After weeks of speculation, and as John Kerry issues his concession speech on the television behind me, one thing is certain — over the next four years we will again have the opportunity to spot this ‘Bigfoot’ for the mainstream media. Happy hunting.
Public disinterest?
It strikes me that in this particular instance, maybe the public has accepted that our political leaders are mearly composites of the various interests that they serve. With that in mind, maybe the idea of a wired Bush is comforting for some and thus unnecessary to expose…at least it’s only one wire on his back…not the multitude of string pulled by those often vilified “special interest groups”.
Bush as marionette
As DG posted, I have opted to find it comforting that our Commander-in-Chief has a bird on his shoulder. Being that I have so much trouble seeing him as anything other than a puppet for various interests on the right, this makes sense and it keeps me from dismissing him as the embodiment of all that is evil. Well, maybe I still do that last part, but I TRY to see it as a little more complicated than this….
Big Picture Politics
It is hardly surprising that the increasing evolvement of media coverage and multi-million dollar, technology-based campaigns coincides with the devolvement of the “informed” viewer and his subject by assocation. Bush’s lack of mental and verbal abilities both on and off camera has already been noted among the well informed. The relative disinterest of the media in the story, and the viewers by association, point to a proven phenomenon equally at work in the propagation of Dean’s war cry. While the above post hints (quite rightly I think) that the phantom “wire” may be only an expected step in the totality of the new all-seeing, all-knowing American government (although I wouldn’t call this “comforting”), Keller falls into his own trap by spiralling into the same obsessiveness characterized by so many in the democratic campaign who missed out on the persuasiveness of the big picture, and lost the campaign in the process.
Has President Bush disgraced the public’s perception of the United States Presidency? From the lies, decpetion, and verbal miscues, one would think so. But lo and behold, the public adores him. Bush, back by popular demand, has been elected by one of the largest margins in recent history. The public has embraced this man who has sent the United States into one of the most blantantly deceiving acts of militarism. At this point, it seems as if Bush could have been holding a paper cup with a string attached directly to Karl Rove, and the public would have praised his morals and southern values. It is interesting to find that mainstream media has not publicized this controversy. The apparent lack of presidential criticism in the media is inherently undemocratic. There is too much anxiety about being ‘unpatriotic’ that one of the basic rights we have been granted as Americans, has inadvertently been suppressed. It is quite possible that Bush is telling the truth when he says there is nothing to the wire controversy. The problem that has arisen, though, is the lack of an outcry from the public to know the truth.
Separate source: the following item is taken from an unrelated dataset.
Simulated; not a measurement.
{"formula": "CaIn2HfO6", "space_group": "R3", "property": "band gap", "method": {"name": "HSE06, without phonons or spin–orbit coupling, but for the values that name the coupling", "program": "dft"}, "notes": ["HSE06's band edges were sought on its k-mesh, at points where the ground state's bands lie at or near their edges, and where its own levels pointed to a narrower gap. So a place that symmetry doesn't fix is usually taken from those bands, and is only rough.", "The change that spin–orbit coupling makes to the gap is from HSE06 made self-consistent with it.", "Coordinates of k are in the reciprocal axes of the conventional cell."], "structure": {"cell": {"a": 5.548, "c": 14.742}, "sites": [["Ca", "3a", 0, 0, 0], ["In", "3a", 0, 0, 0.2171], ["In", "3a", 0, 0, 0.7197], ["Hf", "3a", 0, 0, 0.5096], ["O", "9b", 0.0146, 0.3564, 0.7832], ["O", "9b", 0.0657, 0.6916, 0.2761]], "relaxed_in": "r²SCAN", "starting_structure": "a calculated one from the Alexandria database"}, "values": {"band_gap_eV": 4.17, "gap_type": "indirect, but nearly direct", "valence_top_at": "near k = (0.09, −0.04, 0.55)", "conduction_bottom_at": "Γ", "least_direct_gap_eV": 4.2, "least_direct_gap_at": "Γ", "band_gap_with_spin_orbit_eV": 4.17, "least_direct_gap_with_spin_orbit_eV": 4.19}, "ground_state": {"method": "r²SCAN", "program": "dft", "energy_above_hull_meV_per_atom": 67, "band_gap_eV": 3.24, "band_gap_with_spin_orbit_eV": 3.24, "magnetic_order": "none"}, "notes_on_the_results": {"notes": ["At their nearest, the two edges' k-points lie 0.26 Å⁻¹ apart."], "on_the_method": {"known_error": "In our tests on crystals other than halides to which it gave 4 to 6 eV, HSE06 missed 14 measured band gaps by 0.4 eV on average, nearly always too narrow, and 28 edges of absorption by as much, either way."}}, "run_times": {"this_property": ["HSE06 single point with band energies, 2 runs (10 atoms): 17 s (3×3×3 k-mesh, bands at 2 k-points) and 22 s (50 k-points, bands at 4 k-points) on 16 vCPUs (AMD EPYC).", "HSE06+SOC single point with band energies (10 atoms, 3×3×3 k-mesh, bands at 2 k-points): 81 s on 16 vCPUs (AMD EPYC).", "Together these used 32 vCPU-minutes."]}}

I find it very distubing that very few in the mainstream media have brought up ties between the Bush family and certain shady, wealthy oil families. It seems that no one is intrested in the entire truth, because after all doesn’t the media just give the public what they want to see or hear? Aren’t they just after ratings at the end of the day? Well, in recent times it seems a bit more complicated than that. It seems that our “dopey” President is a bit more cunning than we give him or his staff credit for. They’ve used the media to instill fear of terrorism to implement their personal and political agendas and keep the questions of their actions to a minimum. No one would of ever stood for atacking Iraq if they hadn’t been frightened to near death by the constant barrage of 9/11 images. It seems to me that the staff President Bush has been wired to has given him just enough to frighten the public, have them admire him, and all the while seeming like a very simple country boy, giving the public no reason to raise any questions or concerns.